For one, it takes advantage of a divide between two groups. How healthy the relationship is between union and non-union performers tends to fluctuate. When I started out, back in another century, relations were terrible; AEA performers never seemed willing to communicate to us, and we always seemed to ascribe the worst possible motives to them, convinced that they made it impossible for us to join the union in order to stave off any competition for work. As the nineties gave way to the aughts, it seemed that communications improved, as the union realized that the rise of non-union tours meant we needed to reach out to as many performers as possible to remain strong. Sadly, the pendulum seems to be swinging back the other way again. I think recent changes to the website have prompted this: the information on upcoming auditions is now in the members only section, and the new online sign-up system means that fewer slots are available on the actual day of an audition, making the odds of “future members” being seen even longer.

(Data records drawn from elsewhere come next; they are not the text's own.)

DFT-LDA run on Zn6Ga2AlBN8 [P1] (remark: doubtful: it includes the strain energy of another functional's geometry) finished: formation energy referenced to the Cc phases of Zn3GaAlN4 and Zn3GaBN4 = -1.408 meV/atom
Computed values

At the r²SCAN+rVV10 level, BrCl₄CsTh [P2₁/c] shows a mass per unit volume of 4.12 g/cc, a signed distance to the hull of all other phases (positive above) of 20 meV per atom and an E_coh of 4.43 eV atom⁻¹.
At the DFT-r2SCAN level, intermetallic WOsPt [Pnma] shows a mass per unit volume of 21.01 g/cc, a signed distance to the hull of all other phases (positive above) of 136 meV per atom, an E_coh of 7.32 eV atom⁻¹ and a density of states at the Fermi energy of 0.80 per eV per atom.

## a-InGaZnO₄ cooled at a rate of 3 × 10¹² K/s, Zn atom (bonded to 4 O; 2.17 Å from the defect) at an O vacancy (charge +2; the missing O was bonded to 1 In, 1 Ga and 1 Zn; nearest metals Zn at 2.2 Å, Ga at 2.5 Å, In at 2.7 Å, Ga at 3.2 Å and In at 3.4 Å)
LAK on r2SCAN geometries results
remark: such values missed their lab check; a learned potential made the glass
nuclear quadrupole coupling constant C_Q of ⁶⁷Zn: 42.1 MHz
First-principles data

compound  symmetry  case  theory  result
Y2Sc2Si3  P-6m2  Sb-for-Si substitution (Sb_{Si}) (8-fold site), 1 out of 12  r2SCAN+SOC  near-Fermi-level density of states (DOS, window half-width ≈ 0.4 eV) 0.487 states/eV per atom
Mn2AsPO8  Amm2  -  DFT (PBE)  near-Fermi-level density of states (DOS, window half-width ≈ 0.4 eV) 0.138 states/eV per atom; maximum local spin moment 3.660 μ_B
WGeSi  I4mm  -  optB88-vdW  near-Fermi-level density of states (DOS, window half-width ≈ 0.4 eV) 0.209 states/eV per atom
WVS2Se2  P3m1  -  r2SCAN+rVV10  near-Fermi-level density of states (DOS, window half-width ≈ 0.4 eV) 0.167 states/eV per atom; spin polarization P close to the Fermi level -32.64 %; maximum local spin moment 0.875 μ_B
Sn2Si5  R3m  -  DFT-LDA  near-Fermi-level density of states (DOS, window half-width ≈ 0.4 eV) 0.062 states/eV per atom
BaSrAg4As4  I4_1/amd  -  RPBE+D3  near-Fermi-level density of states (DOS, window half-width ≈ 0.4 eV) 0.351 states/eV per atom
ZrTiSe2S2  P3m1  P-for-S substitution (P_{S}) (site 3 of 4), 1 out of 12  PBE+D3(BJ)  near-Fermi-level density of states (DOS, window half-width ≈ 0.4 eV) 0.318 states/eV per atom
HfPt2Se6  P-3m1  neutral Pt-site vacancy (V_{Pt}), periodic cell with 36 atoms  r2SCAN+rVV10  near-Fermi-level density of states (DOS, window half-width ≈ 0.4 eV) 0.205 states/eV per atom
Ti2Ag  I4/mmm  Zn-for-Ag substitution (Zn_{Ag}), 1 out of 9  DFT-LDA  near-Fermi-level density of states (DOS, window half-width ≈ 0.4 eV) 0.811 states/eV per atom
CaAu2Cd  Fm-3m  Ag-for-Au substitution (Ag_{Au}), 1 out of 16  LAK  near-Fermi-level density of states (DOS, window half-width ≈ 0.4 eV) 0.356 states/eV per atom
Ag3Cu3Sn2  Pm  neutral Ag vacancy (site 2 of 3), 32-atom cell  DFT (PBEsol)  near-Fermi-level density of states (DOS, window half-width ≈ 0.4 eV) 0.281 states/eV per atom
Ti3W3Sb2  R32  -  DFT (PBEsol)  near-Fermi-level density of states (DOS, window half-width ≈ 0.4 eV) 0.557 states/eV per atom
{"formula": "Ta2Hf6BaSb4S24", "sg": "P-1, No. 2", "xc": "DFT (r2SCAN)", "net magnetic moment μ [μB/atom]": 0.00}
{"formula": "(0 0 1)-oriented intermetallic Fe4Ir3Al surface", "sg": "P2_1/m, No. 11", "case": "slab: large", "xc": "DFT (r2SCAN)", "ΔE_O* (r2SCAN) [eV]": -0.13}
{"formula": "CsLaTe4 (cesium lanthanum telluride)", "sg": "P4/nbm, No. 125", "case": "(0 0 1) facet", "xc": "DFT (r2SCAN)", "ionization energy [eV]": 1.66}
{"formula": "Sc3SiSe2", "sg": "C2/c, No. 15", "xc": "r2SCAN+rVV10", "calculated density [g cm⁻³]": 4.38, "signed distance to the hull of all other phases (positive above) [meV/atom]": -2, "cohesive energy Ec [eV per atom]": 5.38, "density of states at the Fermi energy [per eV per atom]": 0.31}
{"formula": "Zr36Au16C18PS", "sg": "Pm", "xc": "DFT (r2SCAN)", "formation energy from the elements [eV per atom]": -0.81}
{"formula": "Fe2ZrSi (iron zirconium silicide)", "sg": "Fm-3m, No. 225", "xc": "DFT (r2SCAN)", "net magnetic moment μ [μB/atom]": 0.00}
{"formula": "B20 MnSi", "sg": "P213", "xc": "DFT (r2SCAN)", "calculated density [g cm⁻³]": 5.82, "signed distance to the hull of all other phases (positive above) [meV/atom]": -10, "cohesive energy Ec [eV per atom]": 4.27, "density of states at the Fermi energy [per eV per atom]": 0.25, "measured": "density 5.88 g/cm³"}
{"formula": "YGa3Te6 (yttrium gallium telluride)", "sg": "P-31c, No. 163", "case": "(11-21) facet", "xc": "r2SCAN+rVV10", "surface energy [J/m2]": 0.40}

With PBEsol, we obtain for Ge7Si in P-43m, No. 215 ((111)-plane biaxial strain: -0.8%) (remark: doubtful: the gap is so narrow that the bands may be crossed or inverted) a calculated lowest direct band-gap energy E_dir of 0.406 eV.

DFT results

Calculations on ordered Sn0.0625Ge0.0625Si0.875 [P-42m] with r2SCAN yield a computed max. energy gap near EF of 0.530 eV and a computed HOMO-LUMO gap of 0.530 eV.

Simulation summary

Within CCSD(T)//ωB97X-D3(BJ), the dissociative attachment process e + SiH2FI → H + SiHFI⁻ in the gas phase (remark: not checked against measurements) is found to have a thermochemical threshold E_th(0 K) of 1.52 eV.
Within harmonic transition-state theory on r²SCAN+rVV10//rev-vdW-DF2, the reaction C6H6* → cyclo[CCHCHCHCHCH]* + H* on Cu(111) (remark: the same calculation in rev-vdW-DF2 missed its lab check on barriers) is found to have a base-10 logarithm of the forward reaction rate constant in s⁻¹ at 200 °C of -2.6, a base-10 logarithm of the forward reaction rate constant in s⁻¹ at 300 °C of 0.0, a base-10 logarithm of the forward reaction rate constant in s⁻¹ at 400 °C of 1.9, a 300 °C reverse rate constant per site at unit coverages, log10(k/s⁻¹) of 5.8 and a common logarithm of the reaction probability per molecule striking the surface from the gas at 300 °C of -8.2.
the reaction BBB* → B2* + B* on Al-terminated Al3Ti(110) was studied in rev-vdW-DF2 (remark: this method missed its lab check; the surface itself rearranges; the saddle has no imaginary mode on a rigid slab), where its transition-state energy relative to the adsorbed reactant equals 1.29 eV.
Within harmonic transition-state theory on RPBE//rev-vdW-DF2, the dissociation of adsorbed W(OH)Cl4 into adsorbed WCl4 and OH on the Si-terminated (112) surface of tetragonal WSi2 (remark: the surface itself rearranges; a reactant or product has no intact minimum) is found to have a base-10 logarithm of the forward reaction rate constant in s⁻¹ at 200 °C of 11.3, a base-10 logarithm of the forward reaction rate constant in s⁻¹ at 300 °C of 11.7 and a base-10 logarithm of the forward reaction rate constant in s⁻¹ at 400 °C of 12.0.
A Li atom occupying a Zn lattice site neighboring a N atom occupying an O lattice site in monoclinic IGZO (InGaZnO4) (P2/m, #10) (no cation disorder, lowest-energy defect geometry at each charge) was studied in DD-r²SCAN (remark: not checked against measurements), where its relaxation volume in charge state -1 with the Fermi level at the valence band maximum equals -0.8 Å3 and its relaxation volume (charge state -1, electron reservoir at the CBM) equals -4.5 Å3.
Within DFT-r2SCAN, a missing N atom in gallium nitride (GaN) (in the q = +1 charge state) (remark: the vacancy's electrons may be shared out unevenly) is found to have a 3-atom average of the Ga net atomic charge (Bader) at 1.9 Å from the defect center of 1.25 e, a Bader partial charge q on one gallium atom lying 2.0 Å from the defect center of 1.31 e and a 12-atom average of the N net atomic charge (Bader) at 3.2 Å from the defect center of -1.60 e.
a threefold-coordinated Ga atom with one dangling bond and three N neighbours, near the interface between SiO2 and the polar faces of Al0.25Ga0.75N (0.6 Å into the Al0.25Ga0.75N from interface 1, the metal face, (0001), of Al0.25Ga0.75N against SiO2, total charge 0, reaction: Ga• + HF → Ga-F + H) was studied in DFT-HSE06 (remark: one path at one site in one model; the released atom ends up bonded, not free; an end point may not be fully relaxed; more than one step, with one saddle converged; not checked against measurements), where its E_TS − E(DB⁰) − E(HF, gas) equals -0.43 eV.
Within DFT-r2SCAN, an H atom (neighbours Zn at 1.61 Å (which has 3 O), Zn at 1.73 Å (3 O); nearest O at 2.55 and 2.75 Å) at interstitial H (charge -1; as H on metal; nearest metals Zn at 1.6 Å, Zn at 1.7 Å, In at 2.6 Å, Ga at 2.9 Å and Zn at 3.2 Å) in non-crystalline In–Ga–Zn oxide with [In]:[Ga]:[Zn] = 2:1:1 (remark: such values missed their lab check, which had only other elements; a learned potential made the glass; usually not the lowest form at this charge; includes a lasting rearrangement of the glass) is found to have a C_Q(²H) of 0.058 MHz and a quadrupole asymmetry parameter η of 0.66.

All of which is to say that there’s a lot of people out there right now who are feeling left out of Equity’s world, having no idea what the union does for performers or how people get into it. A story about a fake card ring may well be plausible. And if there’s enough free-floating resentment and frustration out there, it may be exactly what they want to hear.

Which brings me to the second thing about fake news; we believe it because we want to. It reinforces some existing prejudice of ours, manifests the fantasies cooked up in the darkest parts of our ids so that we can point to it and exclaim “ah-ha!” It’s worth remembering, when we mutter about Russians or what have you, that ultimately we’re the ones responsible for it. And if we want to fix things by stopping it, we have to start by fixing ourselves.

As a wise man once said, it takes two to lie – one to lie and one to listen. Sadly, that man has often been regarded as quite the fool. An April fool, as it were.